Slovakia keeps narrowing its VAT Gap

It still lost €1.872 billion in VAT revenues in 2016, based on the latest report.

(Source: Sme)

The VAT Gap in Slovakia continued its downward trend. Since 2012, the VAT Gap, which shows the difference between the expected VAT revenue and the amount actually collected, has fallen in Slovakia by 11 percentage points from 37 percent to 26 percent in 2016. Nevertheless, Slovakia still lost €1.872 billion in VAT revenues in 2016, based on a study the European Commission published on September 21. This means that while the basic VAT in Slovakia was 20 percent and the reduced one 10 percent, the effective rate was 16.1 percent in 2016.

EU countries lost almost €150 billion in value-added tax (VAT) revenues in 2016, according to the study.

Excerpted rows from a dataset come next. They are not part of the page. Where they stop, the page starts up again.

## MnTe2O5 (110) surface [C2/c, monoclinic], from the bulk band edges
ML-HSE06 results
E_vac − E_VBM: 5.57 eV

## Fr2CdTe2 [Ibam], (100) surface, from the bulk band edges
ML-r2SCAN+rVV10 results
E_vac − E_VBM: 3.69 eV

## ordered CaMg3Mo1.5W0.5O10 (010) surface [P-1, triclinic], from the bulk band edges
ML-HSE06 results
E_vac − E_VBM: 7.96 eV

## Sr2CaWO6 [I4/m], (112) surface, from the bulk band edges
ML-HSE06 results
E_vac − E_VBM: 7.04 eV

## Sr2UO2(AsO4)2 [P-1], (01-1) surface, from the bulk band edges
ML-r²SCAN results
E_vac − E_VBM: 7.55 eV

## SrSbF7 (001) surface [P2_1/m, monoclinic], from the bulk band edges
ML-r²SCAN results
E_vac − E_VBM: 10.17 eV

## AgBSe2 [P-1], (001) surface, from the bulk band edges
ML-HSE06 results
E_vac − E_VBM: 5.75 eV

## SnCaSrO4 (10-1) surface [P2_1/m, monoclinic], from the bulk band edges
ML-HSE06 results
E_vac − E_VBM: 5.68 eV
Estimates, from a fitted model

Table. ML-estimated formation enthalpy per atom [eV/atom].
RbTeCl3, -1.3
Li3La4Fe7S16, -1.4
MnInPrTe4, -0.9
CaBr1.95Cl0.05, -2.4
Li15.67Ni0.75Si4, -0.24
CuSbTe2, -0.13
KAl(SiS3)2 [C2/c, no. 15], -1.2
W3C2, -0.09
AlH2I5, -0.50
KNaO, -1.4
Mg2NbP3, -0.76
K3CeH6, -0.46
SrTcTe3, -0.8
Ba2Mo3O8, -2.5
LiSrN, -0.60
Ni2Mn0.85Ti0.15In [Fm-3m, no. 225], -0.26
amorphous ZrO2–crystalline Zr3Pb interface, interfacial oxygen 4.5 nm⁻²; ML-r²SCAN (remark: a learned potential made the glass; this method failed a lab check); eWF: 3.54 eV
amorphous SiO2–TlBa interface; ML-r²SCAN (remark: a learned potential made the glass; this method failed a lab check); eWF: 2.86 eV
amorphous ZrO2–Sb3Pb interface; ML-r²SCAN (remark: a learned potential made the glass; this method failed a lab check); eWF: 4.42 eV
amorphous HfSiO4–Sn3Pt interface, interfacial oxygen 2 nm⁻²; ML-r²SCAN (remark: a learned potential made the glass; this method failed a lab check); eWF: 4.88 eV
amorphous Al2O3–W3Ti interface; ML-r²SCAN (remark: a learned potential made the glass; this method failed a lab check); eWF: 3.87 eV
amorphous HfO2–V3La interface; ML-r²SCAN (remark: a learned potential made the glass; this method failed a lab check); eWF: 3.32 eV
amorphous ZrO2–Au3Pt interface; ML-r²SCAN (remark: a learned potential made the glass; this method failed a lab check); eWF: 4.97 eV
amorphous HfO2–BaLa interface; ML-r²SCAN (remark: a learned potential made the glass; this method failed a lab check); eWF: 3.24 eV
amorphous ZrO2–largely disordered Lu3Ru interface, interfacial oxygen 4.5 nm⁻²; ML-r²SCAN (remark: a learned potential made the glass; this method failed a lab check); eWF: 3.44 eV
amorphous Al2O3–VSi interface, interfacial oxygen 4.5 nm⁻²; ML-r²SCAN (remark: a learned potential made the glass; this method failed a lab check); eWF: 4.51 eV
amorphous Al2O3–crystalline ScN interface, interfacial oxygen 4.5 nm⁻²; ML-r²SCAN (remark: a learned potential made the glass; this method failed a lab check); eWF: 4.63 eV
amorphous ZrO2–crystalline Mo3ScN4 interface; ML-r²SCAN (remark: a learned potential made the glass; this method failed a lab check); eWF: 3.72 eV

A Na vacancy defect in Na2Sn2Se3 (space group C2/c) was studied in ML-r2SCAN with HSE06 band edges (remark: further charges may be stable), where its transition level above valence band (0/-1) equals 0.04 eV.

C5H4ClNO (space group Fdd2) was studied in ML-HSE, where its estimated band gap equals 4.29 eV.

Within ML-r2SCAN+rVV10, Pd(001) on SrO(110) (rock salt structure) (remark: this method failed a lab check) is found to have a work of separation of 1.64 J/m².

Within ML-r2SCAN on a learned potential's paths, Ge migration by the interstitial mechanism in Ti11GeSi4 (space group I422) (path: the easiest) is found to have a migration barrier of 1.19 eV.

GaSb/MgS0.375Te0.625 on Hg0.0625Zn0.9375Te(001) was studied in ML-HSE06 + SOC (remark: this method failed a lab check), where its electron barrier from the first layer into the second equals 0.56 eV.

Within ML-r2SCANh, Sn2NbSb(AsO4)6 (space group R3) is found to have an energy of formation of -1.57 eV per atom.

Within ML-GGA-PBEsol, Nb2Ge5AsSe8 (space group R3) is found to have a bulk modulus of 29.7 GPa.

A dilute Rh solute in fcc magnesium was studied in ML-r²SCAN, where its heat of solution from its element equals -1.12 eV.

Read also:Slovakia is fourth worst in collection of VAT in EU Read more 

Economic Affairs Commissioner Pierre Moscovici commended EU Member States for improving VAT collection throughout the EU.

“But a loss of €150 billion per year for national budgets remains unacceptable, especially when €50 billion of this is lining the pockets of criminals, fraudsters and probably even terrorists,” Moscovici said, as cited in the press release.

While member states have carried out a lot of work to improve VAT collection, the latest figures show that reform of the current EU VAT system, combined with better cooperation at EU level, are needed so that member states can make full use of VAT revenues in their budgets, reads the EC press release.

In nominal terms, the VAT Gap decreased by €10.5 billion to €147.1 billion in 2016, a drop to 12.3 percent of total VAT revenues compared to 13.2 percent the year before.

The individual performance of the member states still varies significantly. The VAT Gap decreased in 22 member states with Bulgaria, Latvia, Cyprus, and the Netherlands displaying strong performances, with decreases of more than 5 percentage points in VAT losses.

However, the VAT Gap did increase in six member states: Romania, Finland, the UK, Ireland, Estonia, and France, the EC wrote in its press release.